Check These Drainage Points
In the business world, money is transient. It comes and it goes. As business owner, one of your primary responsibilities is to keep more and forgo less. One of the easiest ways to do this is by analyzing where your organization is bleeding money and to plug these holes with better, more sustainable solutions.
Every business has its own weaknesses and pitfalls, but here are some of the most common ways small businesses unnecessarily waste money:
1. Hiring Instead of Outsourcing
As a small business owner, don’t assume that hiring is always the best option. When you hire an employee, it costs more than just salary. By the time you add in benefits, payroll taxes, and HR expenses, an employer pays an average of $62,500 to $70,000 per year on an employee who receives a $50,000 salary. That’s a 25 to 40 percent markup!
There are times when hiring an employee makes sense, but it’s better to keep your team small and to outsource tasks whenever possible. You’ll stay lean and keep costs low (without sacrificing much in terms of quality or talent).
2. Clunky Business Services
Business service providers used to require long-term contracts with rigid plans and fees. But the introduction of cloud solutions and SaaS has rendered these clunky business services obsolete. If you’re stilling using these archaic options, you’re bleeding money.
Take phone services as an example. In the past, you had to lock into a two-year plan and pay for expensive service, even if you no longer needed it.
“As you know, traditional phone service providers layer on 15% to 30% in additional charges for surcharges, fees, and taxes,” explains Mark Greim, Vice President, sipVine, Inc. “Some of these are legitimate fees collected and passed through to the government regulators. Some are add-on charges for the benefit of the provider’s bottom line.”
A simple switch to a VoIP phone service could dramatically slash your cost of phone services. The same goes for things like internet service, bookkeeping solutions, and even payroll services.
3. Advertising Over Marketing
Both advertising and marketing play important roles in small business growth and development. However, focusing predominantly on advertising at the expense of marketing is a major mistake.
Advertising is expensive. You’re buying exposure and artificially propping your business up with money. While there are plenty of opportunities for return, the exposure disappears as soon as you stop paying for it.

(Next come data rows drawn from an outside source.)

Task: estimate the DFT-r2SCAN result for tetragonal LiGaPo2 (I-42d, No. 122).
Answer: mass per unit volume 6.20 g/cm³, energy above the convex hull of competing phases 5 meV atom⁻¹ and E_coh 2.71 eV atom⁻¹

Task: estimate the DFT-r2SCAN result for orthorhombic intermetallic Hf3Os (Immm, No. 71).
Answer: mass per unit volume 15.49 g/cm³, energy above the convex hull of competing phases 27 meV atom⁻¹, E_coh 7.20 eV atom⁻¹ and Fermi-level density of states 0.78 per eV per atom

Task: estimate the B3LYP result for orthorhombic Sn15SiO32 (Fmmm, No. 69).
Answer: mass per unit volume 6.66 g/cm³ and energy above the convex hull of competing phases 47 meV atom⁻¹

Q: What does r2SCAN+rVV10 give for monoclinic Cu2MgSiTeSe3 (Cm, No. 8)?
A: The mass per unit volume is 4.91 g/cm³, the energy above the convex hull of competing phases is 57 meV atom⁻¹ and the E_coh is 3.72 eV atom⁻¹.

Task: estimate the r2SCAN+rVV10 result for hexagonal titanium telluride TiTe (P63/mmc, No. 194).
Answer: mass per unit volume 6.42 g/cm³, energy above the convex hull of competing phases 51 meV atom⁻¹, E_coh 4.49 eV atom⁻¹ and Fermi-level density of states 0.41 per eV per atom

Task: estimate the r2SCAN+rVV10 result for alpha-P4S3I2.
Answer: mass per unit volume 3.02 g/cm³, energy above the convex hull of competing phases -9 meV atom⁻¹ and E_coh 3.08 eV atom⁻¹

Task: estimate the DFT-r2SCAN result for tetragonal intermetallic TiGa2 (I41/amd, No. 141).
Answer: mass per unit volume 6.74 g/cm³, energy above the convex hull of competing phases -25 meV atom⁻¹, E_coh 3.94 eV atom⁻¹ and Fermi-level density of states 0.31 per eV per atom

Task: estimate the DFT-r2SCAN result for La4Ge3 (I-43d).
Answer: mass per unit volume 6.19 g/cm³, energy above the convex hull of competing phases -49 meV atom⁻¹, E_coh 4.88 eV atom⁻¹ and Fermi-level density of states 0.03 per eV per atom

Task: estimate the r2SCAN+rVV10 result for tetragonal lithium lanthanum copper antimonide LiLa16Cu15Sb32 (I-42m, No. 121).
Answer: mass per unit volume 7.40 g/cm³, energy above the convex hull of competing phases 0 meV atom⁻¹, E_coh 4.31 eV atom⁻¹ and Fermi-level density of states 0.36 per eV per atom

Q: What does r2SCAN+U give for monoclinic Ca3ZnV4(PO4)8 (C2/m, No. 12)?
A: The mass per unit volume is 3.40 g/cm³ and the energy above the convex hull of competing phases is 17 meV atom⁻¹.

Q: What does DFT-r2SCAN give for cubic potassium calcium oxide KCa26O27 (Fm-3m, No. 225)?
A: The mass per unit volume is 3.34 g/cm³, the energy above the convex hull of competing phases is 30 meV atom⁻¹, the E_coh is 5.55 eV atom⁻¹ and the Fermi-level density of states is 0.25 per eV per atom.

Task: estimate the DFT-r2SCAN result for monoclinic scandium niobium chromium carbide Sc2NbCrC3 (C2/m, No. 12).
Answer: mass per unit volume 4.89 g/cm³, energy above the convex hull of competing phases 100 meV atom⁻¹, E_coh 6.34 eV atom⁻¹ and Fermi-level density of states 0.41 per eV per atom

Task: estimate the r2SCAN+rVV10 result for triclinic RhSb16Si16Te47 (P1, No. 1).
Answer: mass per unit volume 5.55 g/cm³, energy above the convex hull of competing phases 32 meV atom⁻¹, E_coh 3.19 eV atom⁻¹ and Fermi-level density of states 0.11 per eV per atom

Q: What does DFT-r2SCAN give for monoclinic cesium rhodium oxide Cs4RhO5 (P21/m, No. 11)?
A: The mass per unit volume is 5.07 g/cm³ and the E_coh is 3.43 eV atom⁻¹.

Task: estimate the rev-vdW-DF2 result for PtBi2 (P31m).
Answer: mass per unit volume 12.87 g/cm³, energy above the convex hull of competing phases 16 meV atom⁻¹ and Fermi-level density of states 0.33 per eV per atom
Measurements on PtBi2 (pyrite, Pa-3) find a density of 13.526 g/cm³ (298 K).

Q: What does r2SCAN+rVV10 give for Pd2Te (Pnma)?
A: The mass per unit volume is 10.06 g/cm³, the energy above the convex hull of competing phases is 27 meV atom⁻¹, the E_coh is 4.12 eV atom⁻¹ and the Fermi-level density of states is 0.48 per eV per atom.

Q: What does DFT-r2SCAN give for monoclinic Cu2CdSiSe2S2 (C2, No. 5)?
A: The mass per unit volume is 4.93 g/cm³, the energy above the convex hull of competing phases is 12 meV atom⁻¹ and the E_coh is 3.61 eV atom⁻¹.

Q: What does DFT-r2SCAN give for orthorhombic aluminum tantalum oxide AlTa2O6 (Cmmm, No. 65)?
A: The mass per unit volume is 8.35 g/cm³, the energy above the convex hull of competing phases is 41 meV atom⁻¹ and the E_coh is 7.12 eV atom⁻¹.

Q: What does DFT-r2SCAN give for tetragonal scandium copper gallium sulfide Sc8Cu4Ga32S (P4/mmm, No. 123) (no spin)?
A: The mass per unit volume is 6.34 g/cm³, the E_coh is 3.49 eV atom⁻¹ and the Fermi-level density of states is 0.339 per eV per atom.

Task: estimate the r2SCAN+U result for Ti15VO24 (P1).
Answer: mass per unit volume 4.44 g/cm³ and energy above the convex hull of competing phases 9 meV atom⁻¹

Task: estimate the DFT-r2SCAN result for tetragonal intermetallic Mo2Ni (I4/mmm, No. 139).
Answer: mass per unit volume 10.01 g/cm³, energy above the convex hull of competing phases 105 meV atom⁻¹, E_coh 5.22 eV atom⁻¹ and Fermi-level density of states 0.79 per eV per atom

Q: What does DFT-r2SCAN give for ZrGaAl2 (I4/mmm)?
A: The mass per unit volume is 5.12 g/cm³, the energy above the convex hull of competing phases is 18 meV atom⁻¹, the E_coh is 4.45 eV atom⁻¹ and the Fermi-level density of states is 0.29 per eV per atom.

Q: What does DFT-r2SCAN give for LiY(SeO4)2 (I-4)?
A: The mass per unit volume is 4.57 g/cm³, the energy above the convex hull of competing phases is 28 meV atom⁻¹ and the E_coh is 4.44 eV atom⁻¹.

Q: What does DFT-r2SCAN give for orthorhombic intermetallic Er2Rh2Al (Immm, No. 71)?
A: The mass per unit volume is 9.69 g/cm³, the energy above the convex hull of competing phases is 3 meV atom⁻¹ and the Fermi-level density of states is 0.47 per eV per atom.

{"formula": "Sn2Ge9Si", "sg": "P3m1", "case": "Sb substituting for Ge (site 7 of 9), 1 in 36", "xc": "SevenNet-0 (machine-learned potential)", "ΔE_sub [eV]": 0.24}
{"formula": "ordered Li3As0.5Sb0.5", "sg": "P-6m2, #187", "case": "neutral F_i defect, 24 atoms per supercell, pure elements as reference", "xc": "AM05", "remark": "doubtful: it includes the strain energy of another functional's geometry", "ΔEf [eV]": -4.14}
{"formula": "NiAu2Zn3", "case": "(101) film, thickness ≈ 9 Å, indices referred to the ordered cell, Ag substituted for the outermost Au", "xc": "HSE06 hybrid DFT", "work function Φ [eV]": 4.03}
{"formula": "Ti2IrAl3", "sg": "P63/mmc", "case": "Ag substituting for Ir, 1 in 6", "xc": "AM05", "DOS near EF (about ±0.4 eV) [states/eV per atom]": 0.980, "spin polarization near the Fermi level [%]": -0.76, "maximum atom-resolved spin moment [μB]": 0.219}
{"formula": "PdTeSe (010) surface", "sg": "P21/m, #11", "case": "11.7 Å slab", "xc": "r2SCAN+SOC", "DOS near EF (about ±0.2 eV) [states/eV per atom]": 0.459}
{"formula": "TiIrO4 (110) surface", "sg": "I41md, #109", "case": "4.6 Å slab", "xc": "DFT-LDA", "calculated electronic band gap [eV]": 0.00}
{"formula": "Fe5Ni4", "sg": "I4/mmm, #139", "xc": "DFT (PBEsol)", "DOS near EF (about ±0.4 eV) [states/eV per atom]": 1.007, "spin polarization near the Fermi level [%]": -41.45, "maximum atom-resolved spin moment [μB]": 2.631}
{"formula": "Sc2InSe", "sg": "P63/mmc, #194", "xc": "PET-OMAD-S (machine-learned potential)", "formation energy [eV atom⁻¹]": -1.06}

Marketing, on the other hand, is a long-term investment. It also costs money, but it doesn’t fully disintegrate when you stop making a financial investment. Whether it’s content, links, or other online resources, marketing is evergreen in nature.
Nobody’s telling you to stop advertising, but it would be wise to consider shifting some of your dollars over to marketing. If nothing else, it’ll set you up for success in the future.
4. Incorrect Business Structure
When you set up your small business all those years ago, you probably didn’t pay a whole lot of attention to the business structure. You might have met with a business attorney, but you probably just created an LLC or partnership and moved on.
The problem is that many companies use the wrong structure or legal entity, which leads to expensive problems.
Take some time to review your structure and consider whether it’s (a) maximizing your tax opportunity, and (b) protecting your personal assets and business assets as well as it could be.
5. Premature Purchases
When businesses aren’t clear on their objectives, or they don’t have a crisp idea of where they’re heading, it often leads to irresponsible spending and/or premature purchasing.
“Premature purchasing is when a business begins purchasing the things they need for growth, before actually being ready for it,” entrepreneur Dan Western writes. “It wouldn’t be so bad if the growth they were expecting occurred fairly soon after. However, in most cases the business will make the purchases, the growth won’t come and the business will find that their cash flow is struggling to keep up with the expenses.”
Get Your Business Back on Track
If you spend a few hours analyzing your business and examining cash flow, you’ll probably identify a handful of areas that are ripe for improvement. Tackle them one at a time and you’ll gradually notice your finances getting stronger and more predictable.
At this point, you’ll have a solid foundation for future growth.